To run this commands click on “Run” in the menu bar and then on “All.”  You should see the following table in your output window.

 This is the crosstab you get in PSPP when you crosstabulate have gun in home by sex controlling for subjective class identification.

This table is more complicated.  Notice that the table is actually divided into four tables with one on top of the other.  At the top we have those who said they were lower class, then working, middle and upper class.  Let’s look at the percent differences for each of these tables – 12.19%, 9.40%, 9.53%, and 2.90%.  The first three tables are similar to the two-variable table – 9.53% compared to 11.19%, 9.40%, and 9.53%.  Remember not to make too much out of small differences because of sampling error.  Notice that the last table for upper class has a much smaller difference – 2.90%.   In other words, when we look at only those who see themselves as upper class, there really isn’t any difference between men and women in terms of gun ownership.

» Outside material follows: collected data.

## PdAg₅Sn₂ [Pmm2]
LDA results
electronic DOS in a window of about ±0.2 eV centered on the Fermi energy: 0.291 states/eV per atom

## ZrNbCN [P4/mmm], -0.5% (001) biaxial strain
LDA (VWN) results
electronic DOS in a window of about ±0.2 eV centered on the Fermi energy: 0.353 states/eV per atom
Fermi-surface average of v_F: 7.949 10⁵ m/s

## PdNiSi₂ [P4mm]
r²SCAN results
electronic DOS in a window of about ±0.2 eV centered on the Fermi energy: 0.263 states/eV per atom
Fermi-surface average of v_F: 6.658 10⁵ m/s

## CrWB₂ [Amm2], at the lattice parameters of NbWB₂
GGA-PBE results
electronic DOS in a window of about ±0.2 eV centered on the Fermi energy: 0.713 states/eV per atom
Fermi-surface average of v_F: 3.499 10⁵ m/s

## TaNi2 [I4/mmm], at 15 GPa
WC results
electronic DOS in a window of about ±0.2 eV centered on the Fermi energy: 0.437 states/eV per atom
Fermi-surface average of v_F: 4.230 10⁵ m/s

## ScTaP₂Cl₂ [P6̄m2]
r²SCAN+D3(BJ) results
electronic DOS in a window of about ±0.2 eV centered on the Fermi energy: 0.554 states/eV per atom

## MoNbAg2Al4 [Pmm2], -0.8% biaxial strain in the (100) plane
GGA-PBE results
electronic DOS in a window of about ±0.2 eV centered on the Fermi energy: 0.603 states/eV per atom

## Li2AgIn [F-43m]
GGA-PBEsol results
electronic DOS in a window of about ±0.2 eV centered on the Fermi energy: 0.316 states/eV per atom
Fermi-surface average of v_F: 10.48 10⁵ m/s

## Sb [Pm-3m]
WC+SOC results
remark: doubtful
electronic DOS in a window of about ±0.2 eV centered on the Fermi energy: 0.528 states/eV per atom

## BiCrS₂Br₂ [Pmm2], +3.6% uniaxial deformation along [010]
r²SCAN results
electronic DOS in a window of about ±0.2 eV centered on the Fermi energy: 0.229 states/eV per atom
spin polarization near E_F: 96.44 %
largest single-site spin moment (m_max): 3.224 Bohr magnetons

## ZrNb2WN4 [Cm]
GGA-PBEsol results
electronic DOS in a window of about ±0.2 eV centered on the Fermi energy: 0.279 states/eV per atom

## Au₃Cd [Pm3̄m]
vdW-DF-C09 results
electronic DOS in a window of about ±0.2 eV centered on the Fermi energy: 0.298 states/eV per atom

## Fe₃Pt₂Co₃ [P4̄m2]
GGA-PBE results
electronic DOS in a window of about ±0.2 eV centered on the Fermi energy: 0.978 states/eV per atom
spin polarization near E_F: -60.75 %
largest single-site spin moment (m_max): 2.794 Bohr magnetons

## IrMoO₅ [Amm2], +2.4% (001) biaxial strain
GGA-PBE results
electronic DOS in a window of about ±0.2 eV centered on the Fermi energy: 0.310 states/eV per atom

## PdNi [R3̄m], -1.5% uniaxial deformation along [112̄0]
revPBE results
electronic DOS in a window of about ±0.2 eV centered on the Fermi energy: 1.597 states/eV per atom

But notice something else.  There are fewer people who say they are lower and upper class than say they are working or middle class.  There are only 137 respondents in the lower class table and even fewer, 48 respondents, in the upper class table.  We’ll have more to say about this in the next exercise (STAT10S).

Part V – Now it’s Your Turn Again

In Part II we compared men and women (d5_sex) in terms of fear of crime (c1_fear).  Run this table again but this time add social class (d11_class) into the analysis as a control variable as we did in Part IV.  What happens to the percent difference when you hold constant class?  What does this tell you?

Recall from Part IV that to run a table with a control variable, we need to create a blank syntax file.  To do this click on “File” in the menu bar and then on “New” and finally on “Syntax.”  A blank syntax file should open.  Enter the following commands into the syntax file.  It’s easiest to do this by copying and pasting the commands into the syntax file.
CROSSTABS
  /TABLES=c1_fear BY d5_sex BY d11_class
  /STATISTICS=CHISQ GAMMA
  /CELLS=COUNT COLUMN.

The only difference between this and what you did in Part IV is that you have substituted c1_fear for g2_owngun.